Note
Go to the end to download the full example code.
Get started with TorchRL’s modules¶
Author: Vincent Moens
Note
To run this tutorial in a notebook, add an installation cell at the beginning containing:
!pip install tensordict !pip install torchrl
Reinforcement Learning is designed to create policies that can effectively tackle specific tasks. Policies can take various forms, from a differentiable map transitioning from the observation space to the action space, to a more ad-hoc method like an argmax over a list of values computed for each possible action. Policies can be deterministic or stochastic, and may incorporate complex elements such as Recurrent Neural Networks (RNNs) or transformers.
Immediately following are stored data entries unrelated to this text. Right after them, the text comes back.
Simulation summary

1. Al2Co2TiW (space group C2221): EAM (force field) Voigt–Reuss–Hill shear modulus 49.28 GPa, VRH Young's modulus 132.7 GPa, max. Γ phonon freq. (computed cell) 449.9 cm⁻¹, energy relative to the Imm2 ordering -12.14 meV per atom
2. RuSb4 (space group P21/c): PET-MAD-S 1.6 (machine-learned potential) Voigt–Reuss–Hill shear modulus 46.00 GPa, VRH Young's modulus 117.2 GPa, Poisson's ratio (Voigt–Reuss–Hill average) 0.274, polycrystalline longitudinal sound velocity 4.373 km s⁻¹, shear sound speed (polycrystalline) 2.439 km s⁻¹, θD from elastic constants 275.6 K
3. Al5N2P3 (space group Imm2): MACE-MPA-0 (machine-learned potential) Voigt–Reuss–Hill shear modulus 48.74 GPa, VRH Young's modulus 126.8 GPa
4. CoFe2Ni (space group P4/mmm): EAM (force field) (remark: doubtful: it relaxed to a cell whose proportions differ from the given one's by over 8%) Voigt–Reuss–Hill shear modulus 54.44 GPa, VRH Young's modulus 146.2 GPa, elastic stiffness coefficient c11 177.0 GPa, elastic stiffness coefficient c12 145.3 GPa, elastic stiffness coefficient c13 144.6 GPa, elastic stiffness coefficient c33 175.8 GPa
5. SiSn (space group P63mc): r2SCAN Voigt–Reuss–Hill shear modulus 42.37 GPa, VRH Young's modulus 104.0 GPa, energy difference ΔE with respect to the P3m1 phase 12.39 meV per atom, Poisson's ratio (Voigt–Reuss–Hill average) 0.227, empirically predicted hardness HV 6.397 GPa
6. AlNb4VN6 (space group P3m1): MACE-MPA-0 (machine-learned potential) Voigt–Reuss–Hill shear modulus 96.17 GPa, VRH Young's modulus 258.7 GPa, elastic stiffness coefficient c11 394.7 GPa, elastic stiffness coefficient c12 200.6 GPa, elastic stiffness coefficient c13 237.2 GPa, elastic stiffness coefficient c33 361.8 GPa
7. Ag2CuSn (space group Pmm2): PET-MAD-S 1.6 (machine-learned potential) Voigt–Reuss–Hill shear modulus 23.49 GPa, VRH Young's modulus 64.88 GPa
8. SnSi11 (space group R3), on the lattice of GeSi11: LDA Voigt–Reuss–Hill shear modulus 57.83 GPa, VRH Young's modulus 146.6 GPa, elastic stiffness coefficient c11 192.9 GPa, elastic stiffness coefficient c12 66.47 GPa, elastic stiffness coefficient c13 50.81 GPa
9. BeHg2STe2 (space group Imm2): PBEsol (remark: doubtful) Voigt–Reuss–Hill shear modulus 15.07 GPa, VRH Young's modulus 41.29 GPa, Poisson's ratio (Voigt–Reuss–Hill average) 0.370, polycrystalline longitudinal sound velocity 3.187 km s⁻¹, shear sound speed (polycrystalline) 1.447 km s⁻¹, θD from elastic constants 162.2 K
10. PbSnSTe (space group R3m): PET-OMAD-S (machine-learned potential) Voigt–Reuss–Hill shear modulus 22.89 GPa, VRH Young's modulus 58.98 GPa, elastic stiffness coefficient c11 75.54 GPa, elastic stiffness coefficient c12 27.03 GPa, elastic stiffness coefficient c13 38.24 GPa, elastic stiffness coefficient c33 60.54 GPa
11. SiO2 (space group I4/mcm): optB88-vdW Voigt–Reuss–Hill shear modulus 28.54 GPa, VRH Young's modulus 74.50 GPa; vs experiment: SiO2 (amorphous, fused quartz): Young's modulus 70 GPa; SiO2 (amorphous, silica glass): shear modulus 31.2 GPa
12. Si4Ti3V (space group Pmmm): PET-OMat-S (machine-learned potential) Voigt–Reuss–Hill shear modulus 45.28 GPa, VRH Young's modulus 122.6 GPa
13. Y6InGaN8 (space group C2/m): SevenNet-l3i5 (machine-learned potential) Voigt–Reuss–Hill shear modulus 78.81 GPa, VRH Young's modulus 204.9 GPa, Poisson's ratio (Voigt–Reuss–Hill average) 0.300, polycrystalline longitudinal sound velocity 6.695 km s⁻¹, shear sound speed (polycrystalline) 3.576 km s⁻¹, θD from elastic constants 493.7 K
14. Hg3Se2Te4Zn3 (space group P3m1): PBEsol (remark: doubtful) Voigt–Reuss–Hill shear modulus 14.77 GPa, VRH Young's modulus 40.11 GPa, elastic stiffness coefficient c11 65.02 GPa, elastic stiffness coefficient c12 38.78 GPa, elastic stiffness coefficient c13 32.74 GPa, elastic stiffness coefficient c33 87.76 GPa
15. SnSiC2 (space group P3m1), P3m1 order with 38% unlike pairs: PET-OMat-S (machine-learned potential) Voigt–Reuss–Hill shear modulus 118.0 GPa, VRH Young's modulus 283.0 GPa, max. Γ phonon freq. (computed cell) 858.6 cm⁻¹, energy relative to the P63mc ordering 7.525 meV per atom
16. Nb3Ta3Al2 (space group Pmm2): PET-MAD-S 1.6 (machine-learned potential) Voigt–Reuss–Hill shear modulus 59.79 GPa, VRH Young's modulus 158.2 GPa, Poisson's ratio (Voigt–Reuss–Hill average) 0.323, polycrystalline longitudinal sound velocity 4.689 km s⁻¹, shear sound speed (polycrystalline) 2.397 km s⁻¹, θD from elastic constants 308.1 K
17. zinc-blende MgO: PET-OMat-S (machine-learned potential) Voigt–Reuss–Hill shear modulus 52.63 GPa, VRH Young's modulus 136.7 GPa, elastic stiffness coefficient c11 150.4 GPa, elastic stiffness coefficient c12 95.02 GPa, elastic stiffness coefficient c44 80.80 GPa, Poisson's ratio (Voigt–Reuss–Hill average) 0.299; vs experiment: MgO (Fm-3m): Young's modulus 310 GPa (ceramic, 298 K); MgO (cubic, Fm-3m): shear modulus 130.3 GPa; MgO (rock salt, Fm-3m): Poisson's ratio 0.183 (300 K, Hill average from single-crystal constants, ultrasonic pulse)
18. AlN2Sc (space group P4/mmm): PBE Voigt–Reuss–Hill shear modulus 168.4 GPa, VRH Young's modulus 400.1 GPa, elastic stiffness coefficient c11 465.4 GPa, elastic stiffness coefficient c12 49.88 GPa, elastic stiffness coefficient c13 130.0 GPa
19. Al6GaP7 (space group R3m): GFN1-xTB (tight binding) Voigt–Reuss–Hill shear modulus 37.96 GPa, VRH Young's modulus 96.08 GPa, elastic stiffness coefficient c11 126.0 GPa, elastic stiffness coefficient c12 43.35 GPa, elastic stiffness coefficient c13 35.34 GPa, elastic stiffness coefficient c33 134.8 GPa
20. CdHgSSe (space group P3m1): PET-OMat-S (machine-learned potential) Voigt–Reuss–Hill shear modulus 15.58 GPa, VRH Young's modulus 42.05 GPa, elastic stiffness coefficient c11 67.71 GPa, elastic stiffness coefficient c12 38.49 GPa, elastic stiffness coefficient c13 31.67 GPa, elastic stiffness coefficient c33 78.91 GPa
21. As2O6Pb (space group P-31m), in the unit cell of HgAs2O6: PBEsol Voigt–Reuss–Hill shear modulus 70.19 GPa, VRH Young's modulus 186.2 GPa, elastic stiffness coefficient c11 356.4 GPa, elastic stiffness coefficient c12 173.0 GPa, elastic stiffness coefficient c13 126.6 GPa
22. Ni6Si6Zr (space group P6/mmm): MACE-MPA-0 (machine-learned potential) Voigt–Reuss–Hill shear modulus 107.5 GPa, VRH Young's modulus 269.5 GPa, elastic stiffness coefficient c11 293.7 GPa, elastic stiffness coefficient c12 105.2 GPa, elastic stiffness coefficient c13 88.34 GPa, elastic stiffness coefficient c33 535.5 GPa
23. Dy2CF2 (space group P-3m1): SevenNet-l3i5 (machine-learned potential) Voigt–Reuss–Hill shear modulus 49.57 GPa, VRH Young's modulus 129.3 GPa, elastic stiffness coefficient c11 199.8 GPa, elastic stiffness coefficient c12 91.27 GPa, elastic stiffness coefficient c13 75.19 GPa, elastic stiffness coefficient c33 133.1 GPa
24. FeMn2Sb (space group F-43m): MACE-MPA-0 (machine-learned potential) Voigt–Reuss–Hill shear modulus 57.58 GPa, VRH Young's modulus 149.1 GPa, elastic stiffness coefficient c11 151.6 GPa, elastic stiffness coefficient c12 105.8 GPa, elastic stiffness coefficient c44 104.8 GPa, Poisson's ratio (Voigt–Reuss–Hill average) 0.295
25. LuNaSSe (space group I41md): PET-MAD-S 1.6 (machine-learned potential) Voigt–Reuss–Hill shear modulus 39.18 GPa, VRH Young's modulus 94.59 GPa, elastic stiffness coefficient c11 144.4 GPa, elastic stiffness coefficient c12 22.48 GPa, elastic stiffness coefficient c13 19.74 GPa, elastic stiffness coefficient c33 85.86 GPa
26. GeNi3PtSi3 (space group Pm): PET-OMat-S (machine-learned potential) Voigt–Reuss–Hill shear modulus 60.00 GPa, VRH Young's modulus 159.7 GPa
27. NiSiV (space group F-43m): SevenNet-l3i5 (machine-learned potential) Voigt–Reuss–Hill shear modulus 50.52 GPa, VRH Young's modulus 142.5 GPa, elastic stiffness coefficient c11 318.3 GPa, elastic stiffness coefficient c12 239.0 GPa, elastic stiffness coefficient c44 59.43 GPa, Poisson's ratio (Voigt–Reuss–Hill average) 0.410
28. RuSiW (space group P-62m): PET-OMat-S (machine-learned potential) Voigt–Reuss–Hill shear modulus 114.1 GPa, VRH Young's modulus 298.2 GPa, elastic stiffness coefficient c11 441.0 GPa, elastic stiffness coefficient c12 174.9 GPa, elastic stiffness coefficient c13 181.6 GPa, elastic stiffness coefficient c33 371.7 GPa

Accommodating all these scenarios can be quite intricate. In this succinct tutorial, we will delve into the core functionality of TorchRL in terms of policy construction. We will primarily focus on stochastic and Q-Value policies in two common scenarios: using a Multi-Layer Perceptron (MLP) or a Convolutional Neural Network (CNN) as backbones.
TensorDictModules¶
Similar to how environments interact with instances of
TensorDict
, the modules used to represent policies and
value functions also do the same. The core idea is simple: encapsulate a
standard Module
(or any other function) within a class
that knows which entries need to be read and passed to the module, and then
records the results with the assigned entries. To illustrate this, we will
use the simplest policy possible: a deterministic map from the observation
space to the action space. For maximum generality, we will use a
LazyLinear
module with the Pendulum environment we
instantiated in the previous tutorial.
import torch
from tensordict.nn import TensorDictModule
from torchrl.envs import GymEnv
env = GymEnv("Pendulum-v1")
module = torch.nn.LazyLinear(out_features=env.action_spec.shape[-1])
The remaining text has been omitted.